You’re 5-30 yards off the green and your tasting par. Oh for that nice high and soft pitch shot. Then you stub the shot or skull it over the green. Sound familiar? I see so many of you try to hit this shot with too much arm movement and with WAY too much shifting of your weight. The inconsistency occurs because it’s hard to “time” your arm/hand swing with your lower body dance moves. Sometimes your arms swing too fast and up (instead of delivering the club head down to the ground), resulting in a knifed skulled shot. Soon after, as the pain of the previous shot is still in your memory, you slow your arms down, and splat, welcome to the next fat shot. Time to consider fewer moving parts!
The fix is in a serving platter!! Imagine you had to pass the hors d’oeuvres on the platter to the person standing on the target side of you, ahead of your lead leg. If you use JUST your arms, the items will go flying off the platter! (picture 1).
Here’s a better approach. How about keeping your arms connected to your chest and turning your chest, keeping the platter in front of you at all times. (picture 2).
Notice that your upper body turn activates a small turn in your lower body, and a feeling of tucking your hips under you so that you are standing tall as your platter is delivered. Maintaining your tilted over spine angle is waaay overrated. Instead, feel your back extend and your eyes and head release as you deliver the (platter) golf club, keeping it in front of you.

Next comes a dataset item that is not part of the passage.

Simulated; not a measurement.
{"formula": "C2H7CmO8S", "space_group": "P-1", "property": "orbital make-up of the electronic states", "method": {"name": "r²SCAN+rVV10, with Löwdin's projections of the states", "program": "our DFT code", "known_error": "In our tests on 61 crystals, our DFT code and VASP agreed within 0.05 eV on a centre and 1 point on a share nine times in ten, but another choice of orbitals often changes a share by 10 to 60% of itself, and typically moves a centre by 0.1 eV, or by 0.3 for an early metal's d and 0.7 for a metal's p."}, "notes": ["Our DFT code projects the states on free atoms' orbitals, made orthogonal by Löwdin's method, and our own script averages over energy, so counts and shares are approximate.", "A shell's centre is the mean energy of the middle 80% of its filled states, over all its element's atoms, and its marks are the means around their 10% and 90% points. Its count includes its share of the bonds, so a formally empty shell has one too.", "What a shell has below the lowest energy that is counted, as in the 2s bands of N, O and F, is left out, so its count can be short.", "Energies are from the valence-band top, and states are counted down to −12 eV. A shell may have gaps between its marks, so its centre is a mean and needn't be a level. Weight in a distant band can pull a mark far out, and the centre too.", "In reality the 5f states of Cm are much changed by spin–orbit coupling and by correlation, which are left out, so their figures are only a rough guide.", "The shares of the highest filled and the lowest empty state are means over any states that are degenerate with them. Those within 0.3 eV can differ, since a flatter band nearby can outweigh that state.", "The rest of the states lies in shells that aren't named, such as most elements' outer s, or in no orbital, as between the atoms. Most metals' empty p shells aren't projected on, so their neighbours' counts and shares take in part of that weight.", "The d shell of Cm is wide enough to take in part of the neighbours' states, so its weight in the filled states can be too high.", "The remaining notes are on the crystal's structure and ground state.", "Nearly all the compounds of Cm from which the hull is built are copies of like elements' compounds, so a missing competing phase is likelier than usual.", "The gap in r²SCAN+rVV10 is typically 20 to 30% too narrow, by our tests.", "With spin–orbit coupling a gap in r²SCAN+rVV10 is usually too narrow, so it needn't be nearer the real one than the gap without.", "r²SCAN+rVV10 can choose the wrong magnetic order, or give one to a crystal that really has none."], "caution": "The crystal's structure or ground state is in some doubt; see the notes after the results.", "structure": {"cell": {"a": 6.754, "b": 6.876, "c": 8.609, "alpha": 68.41, "beta": 89.74, "gamma": 72.78}, "sites": [["Cm", "2i", 0.1201, 0.1472, 0.1335], ["H", "2i", 0.0722, 0.5202, 0.7078], ["H", "2i", 0.1138, 0.298, 0.4285], ["H", "2i", 0.1789, 0.8141, 0.509], ["H", "2i", 0.4048, 0.8134, 0.4516], ["H", "2i", 0.4936, 0.3183, 0.2715], ["H", "2i", 0.4175, 0.4551, 0.8363], ["H", "2i", 0.4448, 0.5473, 0.3372], ["C", "2i", 0.263, 0.6144, 0.1134], ["C", "2i", 0.4572, 0.4953, 0.2315], ["O", "2i", 0.0015, 0.3206, 0.3443], ["O", "2i", 0.1612, 0.9768, 0.7324], ["O", "2i", 0.1736, 0.8176, 0.0788], ["O", "2i", 0.1844, 0.5179, 0.041], ["O", "2i", 0.2076, 0.2426, 0.8411], ["O", "2i", 0.2552, 0.8699, 0.415], ["O", "2i", 0.317, 0.2501, 0.5723], ["O", "2i", 0.4935, 0.0482, 0.1705], ["S", "2i", 0.2985, 0.1039, 0.7438]], "relaxed_in": "r²SCAN+rVV10", "starting_structure": "a guess, made by putting other elements into another crystal's structure, with its cell estimated from like compounds, by learned potentials and a fit to DFT's volumes"}, "values": {"filled_shells": {"Cm 6d": {"electrons_per_atom": 1.1, "centre_eV": -4.38, "lower_mark_eV": -8.0, "upper_mark_eV": -1.3}, "Cm 5f": {"electrons_per_atom": 7.1, "centre_eV": -0.6, "lower_mark_eV": -1.7, "upper_mark_eV": -0.2}, "H 1s": {"electrons_per_atom": 0.5, "centre_eV": -5.68, "lower_mark_eV": -8.1, "upper_mark_eV": -2.9}, "C 2p": {"electrons_per_atom": 2.4, "centre_eV": -4.72, "lower_mark_eV": -6.5, "upper_mark_eV": -2.0}, "O 2p": {"electrons_per_atom": 4.8, "centre_eV": -3.45, "lower_mark_eV": -7.4, "upper_mark_eV": -0.9}, "S 3p": {"electrons_per_atom": 1.2, "centre_eV": -6.37, "lower_mark_eV": -7.1, "upper_mark_eV": -4.1}}, "shares_within_0.3_eV_of_the_valence_band_top_percent": {"Cm 5f": 61, "O 2p": 36, "Cm 6d": 1, "C 2p": 1, "the rest": 1}, "shares_within_0.3_eV_of_the_conduction_band_bottom_percent": {"Cm 5f": 91, "C 2p": 4, "O 2p": 2, "Cm 6d": 1, "H 1s": 1, "the rest": 1}, "shares_of_the_highest_filled_state_percent": {"Cm 5f": 57, "O 2p": 41, "Cm 6d": 1, "the rest": 1}, "shares_of_the_lowest_empty_state_percent": {"Cm 5f": 69, "C 2p": 18, "O 2p": 7, "H 1s": 3, "Cm 6d": 2, "the rest": 2}, "other_spins_edge_below_the_valence_band_top_eV": 0.61, "other_spins_edge_above_the_conduction_band_bottom_eV": 0.48, "top_and_bottom_have_opposite_spins": true}, "ground_state": {"method": "r²SCAN+rVV10", "program": "our DFT code", "energy_above_hull_meV_per_atom": 33, "magnetic_order": "ferromagnetic", "kind_of_order_is_decided_in_this_method": false}, "notes_on_the_results": {"notes": ["The remaining notes are on the crystal's structure and ground state.", "The magnetic order is undecided, since the lowest states are too close to rank with confidence.", "The gap depends on the order: in r²SCAN+rVV10 and on the same k-points, another state, with opposed spins and no net moment, has a gap that is 0.23 eV wider."]}, "run_times": {"this_property": ["Our DFT code, r²SCAN+rVV10 single point with density of states (38 atoms, 4×4×4 k-mesh, 567-point k-mesh for the density of states, spin-polarised): 3.9 min on 16 vCPUs (Intel Xeon)."]}}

For the smaller shots, I encourage you to keep your feet quiet and mostly grounded, staying centered as you hit the shot. No need to let anyone see the bottom of your trail shoe. Shifting your weight is too dangerous here and unnecessary! Regardless of the shot length, start with your weight favoring your front foot. For righties, having about 60% of your weight pre-loaded on your left side, and maintaining this sensation while making your backswing, will ensure that your club hits the ground in the same place more consistently. Deliver your sand wedge with the same movement you felt serving the hors d’oeuvres on the platter, with your arms staying quiet and connected to your chest. The secret is the upper body TURN to your guest (the target), keeping the platter and food steady until you’re standing tall, as your eyes follow and lock on to the target. A recipe for good pitch shots…crisp and tasty morsels.